I am sitting on a piano stool, which I have adjusted to the correct height to ensure my lap is perfectly level to avoid the guitar sliding away from me. I am unable to stand and move around because the lower side of my instrument, with the top and strings facing away from me, rests against the inner part of my right thigh. The leg rest that I use to position the neck at a 45-degree angle presses down onto the top of my seated left thigh. The back of the instrument angles towards my body and comes to rest against my sternum.
These three points of contact – the inside of my right thigh, the top of my left thigh and top of my sternum – form a resonating extension of my own body. An already intimate environment becomes more so as I prepare to play:
My right forearm reaches over the top of the bowl at the bottom of the guitar, until the inside of my elbow rests upon it. My right hand hovers above the sound hole, while my left is raised to the neck, ready to depress the first notes that will be played on the fretboard.

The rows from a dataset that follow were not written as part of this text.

Approximate values from a learned model (not calculations):

We ran ML-r2SCAN on tetragonal P<sub>5</sub>Rh<sub>4</sub>Pt (space group P4/mmm) and found that its λ × ρ<sub>0</sub> is 15.9 ×10⁻¹⁶ Ω m².
We ran ML-r2SCAN on koutekite (Cu<sub>5</sub>As<sub>2</sub>) and found that its unscreened Drude plasma energy is 4.79 eV.
We ran ML-r2SCAN on monoclinic LaGaSn (space group C2/m) (remark: probably metallic, and in good metals electrons carry most of the heat) and found that its theoretical minimum κ<sub>L</sub> is 0.543 W/m-K.
We ran ML-r2SCAN on monoclinic Ba<sub>2</sub>Mg<sub>2</sub>Zn<sub>4</sub>P<sub>2</sub>O<sub>5</sub> (space group P2<sub>1</sub>) and found that its hole polaron effective mass is 1.72 m0.
When tetragonal Y<sub>4</sub>Ru<sub>3</sub>Au (space group P4/mmm) is calculated with ML-r2SCAN, the −ε<sub>1</sub>/ε<sub>2</sub> at 633 nm is 0.31.
When C5H9N4PS (space group Pna21) is calculated with ML-r2SCAN+rVV10 shifted to the HSE06 gap, the long-wavelength refractive index is 1.77.
When tetragonal Ag<sub>2</sub>MnCl<sub>4</sub> (space group P-42c) is calculated with ML-r2SCAN0, the estimated minimum direct energy gap is 4.75 eV.
We ran ML-r2SCAN on rhombohedral OsRh<sub>3</sub>Co<sub>2</sub>Si<sub>2</sub> (space group R3m) and found that its absolute value of the spin polarization at E<sub>F</sub> is 18.7 %.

My feet are flat on the floor. I feel secure, rooted. By now, I know well the sensation of playing; the angles that the fingers of my right hand need to attack the strings from, the places I should be aiming for if I want a sweet or harsh sound. I know how much pressure I need to apply with my left hand to make sure that notes sound clearly and squeaks are minimised as I move across the fretboard.
The playing position demands that my gaze is mostly directed down to the object I am cradling, resulting in a particularly insular performance practice. Maybe the origins of shoegaze stretch back to the times of Dowland, taverns and lutes?
To observe someone playing the Classical guitar is to see an instrument drawn close, almost enveloped by its player. The design of a handful of other instruments demand this, such as the cello, harp and, to a degree, the hang drum, where every gesture and mechanical operation sits within the performer’s arm span.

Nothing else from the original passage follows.